What We Learned from the Recent Mandrill Outage

“In November of 2018, engineers on our Mandrill team identified the potential to reach wraparound, as the XIDs were climbing to approximately half their total limit during peak load. Our team determined wraparound was not an immediate threat, but we added a ticket to the backlog to set up additional monitoring.”

Incident	#5 at Mailchimp on 2019/02/04 by Eric Muntz (SVP of Technology)
Full report	https://mailchimp.com/what-we-learned-from-the-recent-mandrill-outage/
How it happened	Due to higher than normal traffic to one database (ie, one shard) the autovacuuming process failed or fell behind, and so the database went into safety shutdown mode to prevent transaction id wraparound. Jobs failed and were queued on the application servers causing disk space to run low.

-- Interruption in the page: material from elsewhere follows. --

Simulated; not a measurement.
{"property": "segregation of a dopant, solute or vacancy to a planar fault", "host": "Si", "host_structure": "diamond-cubic", "fault": "coherent twin boundary on (1 1 1)", "guest": "Hf on a site of Si, neutral", "series": ["Guests on sites of Si at the coherent twin boundary on (1 1 1) in diamond-cubic Si"], "definition": "A segregation energy is that of the cell with the guest at a site, less that with it at the reference, 8.2 Å from the fault's middle. A negative one means that the fault binds the guest. The record is for this charge alone, which needn't be the stable one.", "method": "r²SCAN in VASP 6.6.1, with plane waves and PAW, in a fixed periodic cell of 288 sites, in which the faults lie 19 Å apart and the guest 13.3 Å from its images. The learned potential PET-MAD, which knows no charge, relaxed 24 starts, with the guest or its neighbours pushed off each site. r²SCAN relaxed every atom, from each ideal site and from a form off it, and from six pushes of the guest or a neighbour, shaken and without symmetry. It took the PAW files Si and Hf_sv_GW, and our own optimiser moved the atoms. Any Bader charges are critic2's, on VASP's grid, and any moments are within the PAW spheres. The plane waves had a cutoff of 390 eV, with Gaussian smearing of 0.01 eV, and energies are taken to zero width. The k-mesh was 2×2×1, shifted off Γ. Each final structure was run with and without spin, unless it had closed shells and a gap of over 0.4 eV, and the lower state kept. HSE06 and PBEsol repeated the main sites as single points on r²SCAN's structures, at 390 and 390 eV. The structures were scaled by 0.999 for PBEsol, which brings the pure host to that functional's own volume. HSE06 began from r²SCAN's spin, at the one k-point (¼, ¼, ¼) and with a coarser grid for the orbitals, and its energies add r²SCAN's change from those to its own mesh and grid. There is no spin–orbit coupling, and no vibration or temperature. Neighbours are listed out to 2.87 Å, or to 1.22 times the nearest one's distance if that is more. The clean fault's and the perfect crystal's values are from smaller cells, with their own meshes and cutoffs.", "known_errors": "No segregation energy has been checked against a measurement. Wider or longer cells moved ten guests' energies by 0.003 eV (3%) on average, and at most by 0.019. A search with about three times the starts, and harder shakes, changed one of 32 cases drawn at random by over 0.01 eV: an interstitial H, by 0.08. None of those guests had a lone pair. Any checks and tests that are quoted were made in another program, our DFT code, on like cells. On 33 cases in semiconductors, the two programs' segregation energies differed on average by 0.005 eV (2%) in r²SCAN and 0.004 (2%) in HSE06, and at most by 0.04 of 1.5 eV.", "doubts": ["Some of these results are doubtful; see the notes after them."], "segregation_energy_on_the_site_nearest_the_fault's_middle_eV": {"r2SCAN": -0.047, "HSE06": -0.047, "PBEsol": -0.041}, "agreement": "The methods agree on the sign. They span 0.006, or 13% of their mean size.", "lowest_site_near_the_fault": {"height_ang": -1.97, "segregation_energy_eV": {"r2SCAN": -0.431, "HSE06": -0.347, "PBEsol": -0.731}}, "sites": [{"height_ang": -1.19, "segregation_energy_eV": {"r2SCAN": -0.047, "HSE06": -0.047, "PBEsol": -0.041}, "r2SCAN": {"without_the_guest": {"stacking": "hexagonal", "neighbours_ang": "3 Si at 2.356, 1 Si at 2.374"}, "neighbours_ang": "1 Si at 2.574, 3 Si at 2.587", "move_off_the_site_ang": 0.03, "bader_charge_e": 1.5, "gap_on_a_mesh_that_misses_the_band_edges_eV": 1.03}}, {"height_ang": -1.97, "segregation_energy_eV": {"r2SCAN": -0.431, "HSE06": -0.347, "PBEsol": -0.731}, "r2SCAN": {"without_the_guest": {"stacking": "cubic", "neighbours_ang": "4 Si at 2.356"}, "neighbours_ang": "3 Si at 2.538, 1 Si at 2.842, 1 Si at 2.909, 1 Si at 3.094", "move_off_the_site_ang": 1.0, "bader_charge_e": 1.4, "gap_on_a_mesh_that_misses_the_band_edges_eV": 0.97}}, {"height_ang": -4.33, "segregation_energy_eV": {"r2SCAN": 0.01}, "r2SCAN": {"without_the_guest": {"stacking": "cubic", "neighbours_ang": "4 Si at 2.355"}, "neighbours_ang": "4 Si at 2.581", "move_off_the_site_ang": 0.01, "bader_charge_e": 1.5, "gap_on_a_mesh_that_misses_the_band_edges_eV": 1.03}}, {"height_ang": -5.11, "segregation_energy_eV": {"r2SCAN": 0.014}, "r2SCAN": {"without_the_guest": {"stacking": "cubic", "neighbours_ang": "4 Si at 2.355"}, "neighbours_ang": "3 Si at 2.582, 1 Si at 2.587", "move_off_the_site_ang": 0.0, "bader_charge_e": 1.5, "gap_on_a_mesh_that_misses_the_band_edges_eV": 1.0}}, {"height_ang": -7.47, "segregation_energy_eV": {"r2SCAN": 0.002}, "r2SCAN": {"without_the_guest": {"stacking": "cubic", "neighbours_ang": "4 Si at 2.355"}, "neighbours_ang": "4 Si at 2.583", "move_off_the_site_ang": 0.01, "bader_charge_e": 1.5, "gap_on_a_mesh_that_misses_the_band_edges_eV": 1.01}}, {"height_ang": 8.25, "role": "the reference", "stands_at_eV": 0.0, "r2SCAN": {"without_the_guest": {"stacking": "cubic", "neighbours_ang": "4 Si at 2.355"}, "neighbours_ang": "4 Si at 2.583", "move_off_the_site_ang": 0.01, "bader_charge_e": 1.5, "gap_on_a_mesh_that_misses_the_band_edges_eV": 1.01}}], "change_in_the_fault's_energy_for_each_percent_of_those_sites_mJ_per_m2": {"about": "It's an estimate for dilute guests spread at random, with no segregation. One part sums the energies on the 8 atomic planes of Si nearest the fault, and is uncertain by about 0.5, from the reference alone. The other is from the fault's own stress, as each per cent changes the lattice by +0.242%, taken as alike along all axes.", "r2SCAN": -9.7, "its_parts": {"from_the_sites": -11.3, "from_the_lattice": 1.6}}, "relaxation_volume_at_the_reference_from_the_cell's_pressure_r2SCAN_ang3": 14.6, "clean_fault_r2SCAN": {"energy_mJ_per_m2": 19.0, "expansion_along_the_normal_ang": 0.017, "volume_for_each_site_ang3": 20.14}, "perfect_crystal_r2SCAN": {"space_group": "Fd-3m (227)", "unstrained_cell_to_which_the_indices_refer": {"a_ang": 5.44, "b_ang": 5.44, "c_ang": 5.44, "alpha": 90.0, "beta": 90.0, "gamma": 90.0}, "bulk_modulus_at_fixed_shape_and_sites_GPa": 98, "unstrained_gap_on_its_own_denser_mesh_eV": 0.78}, "structures_r2SCAN": {"about": "The atoms are those nearest the guest, in Å from it, with z along the fault's normal.", "cell_ang": [[11.54, -6.663, 0.0], [0.0, 13.325, 0.0], [0.0, 0.0, 37.723]], "at_a_height_of_-1.19_ang": ["Hf 0.000 0.000 0.000", "Si -0.002 -0.001 2.574", "Si 2.098 1.212 -0.903", "Si -0.002 -2.424 -0.903", "Si -2.100 1.210 -0.902", "Si 3.894 -0.001 -0.029", "Si 1.946 3.373 -0.029", "Si -1.950 3.373 -0.029", "Si -1.950 -3.374 -0.029", "Si 1.947 -3.376 -0.029", "Si -3.898 -0.002 -0.029", "Si 1.954 1.128 3.183", "Si -0.001 -2.260 3.183", "Si -1.958 1.129 3.183", "Si 1.948 1.125 -3.232", "Si -0.002 -2.253 -3.231", "Si -1.953 1.125 -3.231"], "at_the_reference": ["Hf 0.000 0.000 0.000", "Si 2.105 1.214 -0.878", "Si -0.001 -2.430 -0.876", "Si -2.105 1.213 -0.877", "Si -0.001 -0.002 2.585", "Si 1.946 3.375 -0.007", "Si -1.947 3.375 -0.007", "Si 3.897 -0.004 -0.007", "Si -3.897 -0.005 -0.006", "Si -1.951 -3.375 -0.007", "Si 1.950 -3.375 -0.007", "Si 0.000 2.256 3.184", "Si -1.955 -1.130 3.184", "Si 1.954 -1.130 3.184", "Si 1.949 1.124 -3.206", "Si 0.000 -2.252 -3.205", "Si -1.950 1.124 -3.206"]}, "notes_on_the_results": {"doubts": ["The lowest form found isn't the same at every site, so a lower one may have been missed at some."]}, "run_times": ["r²SCAN relaxation of the perfect crystal, in VASP (2 atoms): 40 s on 16 vCPUs (AMD EPYC).", "r²SCAN relaxation of a fault, with single points of it and of the perfect crystal, in VASP (24 atoms): 175 s on 32 vCPUs (Intel Xeon).", "a search of a guest's sites and forms on the learned potential PET-MAD (288 atoms): 111 s on 16 vCPUs (AMD EPYC).", "r²SCAN runs of the wide cell without a guest, in VASP, 2 runs (288 atoms): 840 to 2,987 s each on 32 vCPUs (AMD EPYC).", "r²SCAN relaxation and single point of a guest at one site, in VASP, 48 runs (288 atoms): 3,575 to 21,817 s each on 32 vCPUs (AMD EPYC, Intel Xeon).", "HSE06 single points on r²SCAN's structures, in VASP, 3 runs (288 atoms): 6,198 to 8,310 s each on 32 vCPUs (AMD EPYC).", "PBEsol search for the perfect crystal's volume, in VASP (2 atoms): 10 s on 16 vCPUs (Intel Xeon).", "PBEsol single points on r²SCAN's structures, in VASP, 3 runs (288 atoms): 882 to 1,836 s each on 32 vCPUs (AMD EPYC)."]}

Architecture	Job processing application using several PostgreSQL databases as a shared key-value store that is sharded by key.
Technologies	PostgreSQL
Root cause	The sharding algorithm caused one database to have higher than normal writes and the autovacuuming process failed or fell behind.
Failure	The databases went into safety shutdown mode leading to failed database writes.
Impact	20% of jobs were delayed.
Mitigation	Dumped and restored the database while the vacuum process was in progress, leaving out non-essential data tables to speed up process.